Control Design of Grid-Forming and Grid-Following Inverters with a seamless transition in Microgrid

Abstract

The development of renewable energy resources has grown significantly in recent years. These distributed energy resources are typically connected to the grid through power converters, which can be operated in "grid-forming" or "grid-following" mode. But the large-scale integration of DG units has serious repercussions on the stability of the power system due to their low inertia compared to the synchronous generator. However, an appropriate control guarantees a dynamic, smooth, and fast converter behaviour in an island configuration and voltage-frequency support in grid-connected mode. This paper presents a control system for Grid-Following and Grid-Following converters for a grid-connected MG. The aim is to achieve a seamless transition between the Microgrid and the main grid, appropriate load sharing between distributed energy sources, and an improvement of system stability.
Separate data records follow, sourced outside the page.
First-principles data

We ran r2SCAN+rVV10 on BiPS4 (P21/c) and found that its hole mass (at 12° from [10−1]) is 3.3 m_e, its hole mass (at 16° from [101]) is 3.5 m_e and its hole mass (along b) is 3.9 m_e.

We ran r2SCAN+U on Ti2Mn2BiSr3O12 (C2/m) and found that its energy above hull is 45 meV/atom, its density is 6.18 g/cm³ and its formation energy with spin-orbit coupling is -2.726 eV/atom.

When V2RhIr5 (Amm2) is calculated with DFT (r2SCAN), the formation energy is -0.54 eV/atom.

When Pt2IrRhLa6 (R3) is calculated with DFT (r2SCAN) (remark: metallic, and in good metals electrons carry most of the heat), the bulk over shear modulus is 2.30, the longitudinal sound speed is 2.75 km/s, the transverse sound speed is 1.44 km/s, the mean sound speed is 1.62 km/s, the Debye temperature is 153 K and the minimum lattice thermal conductivity is 0.32 W/(m K).

When Ag4OF2 (C2/m) is calculated with hybrid DFT (HSE06), the calculated band gap is 0.00 eV.

When V3CaO6 (P42/nmc) is calculated with hybrid DFT (HSE06), the calculated band gap is 0.00 eV.

When CrLa2N4 (Pnma) is calculated with r2SCAN shifted to the HSE06 gap, the refractive index at 589 nm (along a) is 3.24, the refractive index at 589 nm (along b) is 3.06 and the refractive index at 589 nm (along c) is 3.01.

When (NH3)2·H2O (P21/c) is calculated with r2SCAN+rVV10, the formation energy is -0.56 eV/atom.

We ran DFT (r2SCAN) on Sc3CuGa3Ge2 (P-62m) and found that its quadrupole coupling size (Cu) is 12.2 MHz, its highest NQR line (Cu) is 6.10 MHz, its field gradient Vzz (Ga) is -4.30 ×10²¹ V/m², its field gradient's asymmetry (Ga) is 0.41, its quadrupole coupling size (Ga) is 17.8 MHz and its highest NQR line (Ga) is 9.13 MHz.

When GaAg2Ca3 (P4/mmm) is calculated with DFT (r2SCAN), the bulk modulus is 41 GPa.

Measurements on La (A3 (hexagonal), P63/mmc) find a Poisson's ratio of 0.288. Measurements on La (hexagonal, P63/mmc) find a bulk modulus of 28 GPa. Measurements on La (α, P63/mmc) find a density of 6.17 g/cm³ (300 K). Measurements on La (α, dhcp, P63/mmc) find a Young's modulus of 36.6 GPa. Measurements on La (α, hexagonal, P63/mmc) find a shear modulus of 15 GPa. We ran DFT (r2SCAN) on hcp La and found that its shear modulus is 6.9 GPa, its Young's modulus is 19.0 GPa, its Poisson ratio is 0.37, its density is 6.08 g/cm³, its hydrostatic bulk modulus is 23.5 GPa and its universal anisotropy index is 1.0.

When InKRb2Br4 (P2/m) is calculated with hybrid DFT (HSE06), the calculated least direct gap is 3.93 eV and the calculated band gap with spin-orbit coupling is 3.80 eV.

When Rb3NpPu3S8 (R-3m) is calculated with r2SCAN+rVV10, the volume is 29.9 Å³/atom.

We ran hybrid DFT (HSE06) on InPrO3 (Pnma) (remark: 4f levels left out) and found that its calculated band gap is 4.21 eV.

When Ti2PuO6 (C2/m) is calculated with r2SCAN+U, the electrons per atom (filled shells, Pu 6d) is 1.3, the band centre from the valence band top (filled shells, Pu 6d) is -3.93 eV, the electrons per atom (filled shells, Pu 5f) is 4.7, the band centre from the valence band top (filled shells, Pu 5f) is -1.53 eV, the electrons per atom (filled shells, Ti 3d) is 1.9 and the band centre from the valence band top (filled shells, Ti 3d) is -3.95 eV.

When Nd2W2O13Te2 (P-1) is calculated with DFT (r2SCAN), the mean Bader basin volume (Nd) is 16.1 Å³, the mean Bader basin volume (W) is 9.3 Å³, the mean Bader basin volume (Te) is 17.5 Å³ and the mean Bader basin volume (O) is 13.8 Å³.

Pd5Pt3Si [Imm2, No. 44] was studied in PET-MAD-S 1.6 (machine-learned potential) (remark: doubtful: the cell and its end members may not have kept one structure), where its alloy formation enthalpy from the I4/mmm parent compounds Pd8Si and Pt8Si equals -31.98 meV per atom.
Simulation summary

Crystal; Symmetry; System; Theory; Result
β-MnO2; P42/mnm, tetragonal; neutral O vacancy defect, supercell of 24 atoms; HSE06 hybrid DFT; "net spin magnetic moment per cell 0.000 μB; largest single-site spin moment (m_max) 3.091 μB"
Ca3Ni7B2; C2/m, monoclinic; substitutional Fe on the Ni site (12-fold site), substitution level 1/21; MACE-MPA-0 (machine-learned potential); substitutional energy 0.8 eV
crystal & space group & case & method & remark & result & measured \\
\hline
Cd4Se3S & P-43m & - & PET-OMat-S+D3(BJ) (machine-learned potential) & - & volume 27.8 Å³ per atom & - \\
Ge4Si3Sn & P-43m & - & mBJ & - & calculated widest gap near the Fermi level 0.827 eV; calculated gap between filled and empty levels 0.827 eV & - \\
Zr2CN & P4/nmm & (100) surface, 6.5 Å film & DFT-PBEsol & - & mean distance to the nearest neighbour 2.164 Å; distance between the film's outermost nuclei 4.747 Å; shortest distance between two atoms 2.145 Å & - \\
InSn & C2/m & (100) surface, 10.8 Å film & revPBE & - & density of states within about 0.2 eV of the Fermi level 0.488 states/eV per atom & - \\
libethenite Cu2HO5P & - & Cl_O center (site 2 of 4), 1/20 substitution & DFT-PBE & doubtful: the moment doesn't fit the electron count, so bands are partly filled on this k-mesh & net spin moment of the cell 5.107 μB; largest spin moment on one atom 0.557 μB & - \\
gallium monoselenide (GaSe) & - & Ge_Ga center in a sheet, 1/18 substitution & DFT-PBE & - & lattice constant a 3.842 Å; height between the outermost atoms 4.868 Å; mean distance from the doped site to its 4 nearest neighbours 2.569 Å; change in area per atom 0.983 % & - \\
In2Al2P3As & Pm & - & PET-OMat-S+D3(BJ) (machine-learned potential) & - & volume 23.4 Å³ per atom & - \\
AgGa2LiS4 & Fmm2 & - & DFT-PBEsol & - & volume 20.5 Å³ per atom & - \\
MoS2Se2Ta & P-6m2 & Nb_Ta center, 1/4 substitution & PET-OMat-S (machine-learned potential) & doubtful: it includes the strain energy of another functional's geometry & substitution energy 0.09 eV & - \\
GeIrPtSi & Pmn21 & (010) surface, 11.0 Å thick film & DFT-r2SCAN & - & work function 4.87 eV & - \\
Nb2Ru2TaW & P4mm & Bi_Ta center, 1/4 substitution & SCAN & doubtful: it includes the strain energy of another functional's geometry & substitution energy 2.98 eV & - \\
GaLi2Rh & F-43m & Pd_Rh center, 1/8 substitution & DFT-PBE & doubtful: it includes the strain energy of another functional's geometry & substitution energy -0.27 eV & - \\
gallium monoarsenide (GaAs) & - & film, in (110) orientation,, about 10 Å thick, with antimony in place of the outermost arsenic & DFT-r2SCAN & - & ionization potential 4.72 eV & - \\
Li2TaNbO6 & R3 & - & DFT-PBE & - & energy of mixing from LiNbO3 and LiTaO3 in the R3c structure 3.134 meV/atom & - \\
orthorhombic germanium(II) selenide & - & - & rev-vdW-DF2 & - & volume 23.6 Å³ per atom & volume 22.91 Å³/atom (diffraction) \\
L10 AgAu & P4/mmm & (110) surface, 10.3 Å thick film & LDA (VWN) & doubtful: it includes the strain energy of another functional's geometry & surface energy 1.36 J/m² & - \\
CGeSi2 & Pmn21 & - & PBE+D3(BJ) & - & volume 15.5 Å³ per atom & - \\
GeSi5Ta3 & - & film, in (001) orientation,, approximately 13 Å in thickness, {0001}-oriented with respect to the parent hexagonal axes & DFT-PBE & - & work function 4.25 eV & - \\
HfO4W & Pmmm & - & DFT-PBEsol & - & energy of formation -2.60 eV per atom & - \\
ZrCoBi & F-43m & neutral Bi-on-Zr antisite, 48-atom cell & r²SCAN+rVV10 & - & net spin moment of the cell 1 μB; largest spin moment on one atom 0.457 μB & - \\
AlAuSe2 & Pmn21 & free-standing 2D crystal, number of layers: 3 & PBE+D3(BJ) & doubtful & ionization potential 5.11 eV & - \\
HMoV & Cm & (010) surface, 4.7 Å thick film & DFT-PBEsol & - & work function 4.01 eV & - \\
h-ScN & P63/mmc & O substituting for N, 1 in 16 & DFT (LDA) & doubtful: it includes the strain energy of another functional's geometry & substitution energy -2.76 eV & - \\
GaO6Sr2V & Fm-3m & Cl_O center, 1/24 substitution & DFT-r2SCAN & - & net spin moment of the cell 1 μB; largest spin moment on one atom 0.762 μB & - \\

Computed values

Crystal & Space group & Case & Theory & Remark & Result \\
\hline
NiAgPd$_{2}$In$_{2}$ & P3m1 & keeping the NiAgCu$_{2}$In$_{2}$ lattice & hybrid DFT (HSE06) & - & DOS near E$_{F}$ (about ±0.2 eV) 0.318 states/eV per atom \\
C13H10N4O5 & C2 & - & PBEsol+D3(BJ) & - & calculated smallest direct gap 1.893 eV \\
C15H10O2 & P-1 & - & GW (G₀W₀@r2SCAN) & - & calculated energy band gap 3.59 eV \\
NbNi$_{5}$Pd$_{3}$ & Imm2 & keeping the NbPd$_{3}$Au$_{5}$ lattice & DFT (PBEsol) & - & calculated energy band gap 0.00 eV \\
Nb$_{2}$Co$_{2}$GaBi & I$\bar{4}$2d & - & hybrid DFT (HSE06) & - & calculated smallest direct gap 1.328 eV; hole eff. mass (directional harmonic avg.) 0.716 m₀; arithmetic mean of the Voigt and Reuss shear moduli 87.32 GPa; E$_{Hill}$ 224.0 GPa; second-order elastic constant C$_{11}$ 314.9 GPa; second-order elastic constant C$_{12}$ 104.4 GPa \\
Ca$_{2}$FeBiO$_{6}$ & C2/m & - & HSE12 & not the ground state & largest on-site spin moment 4.260 Bohr magnetons \\
Ca$_{2}$FeO$_{3}$Br & P4/nmm & - & DFT (LDA) & not the ground state & DOS near E$_{F}$ (about ±0.4 eV) 0.342 states/eV per atom; spin polarisation near the Fermi level -72.83 %; largest on-site spin moment 3.639 Bohr magnetons \\
copper(II) aluminate spinel & - & pressurized to 3 GPa & DFT (r2SCAN) & - & DOS near E$_{F}$ (about ±0.4 eV) 0.422 states/eV per atom; spin polarisation near the Fermi level -96.61 %; largest on-site spin moment 0.668 Bohr magnetons \\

First-principles data

## Ag1 As8 Ba4 Cu4 Li3 (I-42m, no. 121)
MS0 results
remark: doubtful: it includes the strain energy of another functional's geometry
alloy formation enthalpy from the P4/nmm parent compounds BaAgCuAs2 and BaLiCuAs2: -8.272 meV atom⁻¹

First-principles data

Zr2VAl3 (space group P63/mmc, #194) by DFT (r2SCAN) -> net magnetic moment μ 0.00 μB per atom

The developed grid-connected battery storage system inverter has been designed to be able to operate in two different modes: grid formation mode and grid injection mode. The control strategy considers the control loops of Voltage/current, Frequency, and active/reactive power. The proposed control technique is presented and simulated under the MATLAB/Simulink tool. The simulation results demonstrate the efficiency and performance of the proposed control technique in eliminating voltage, current, and frequency fluctuations and also guarantee a seamless transition between the two modes.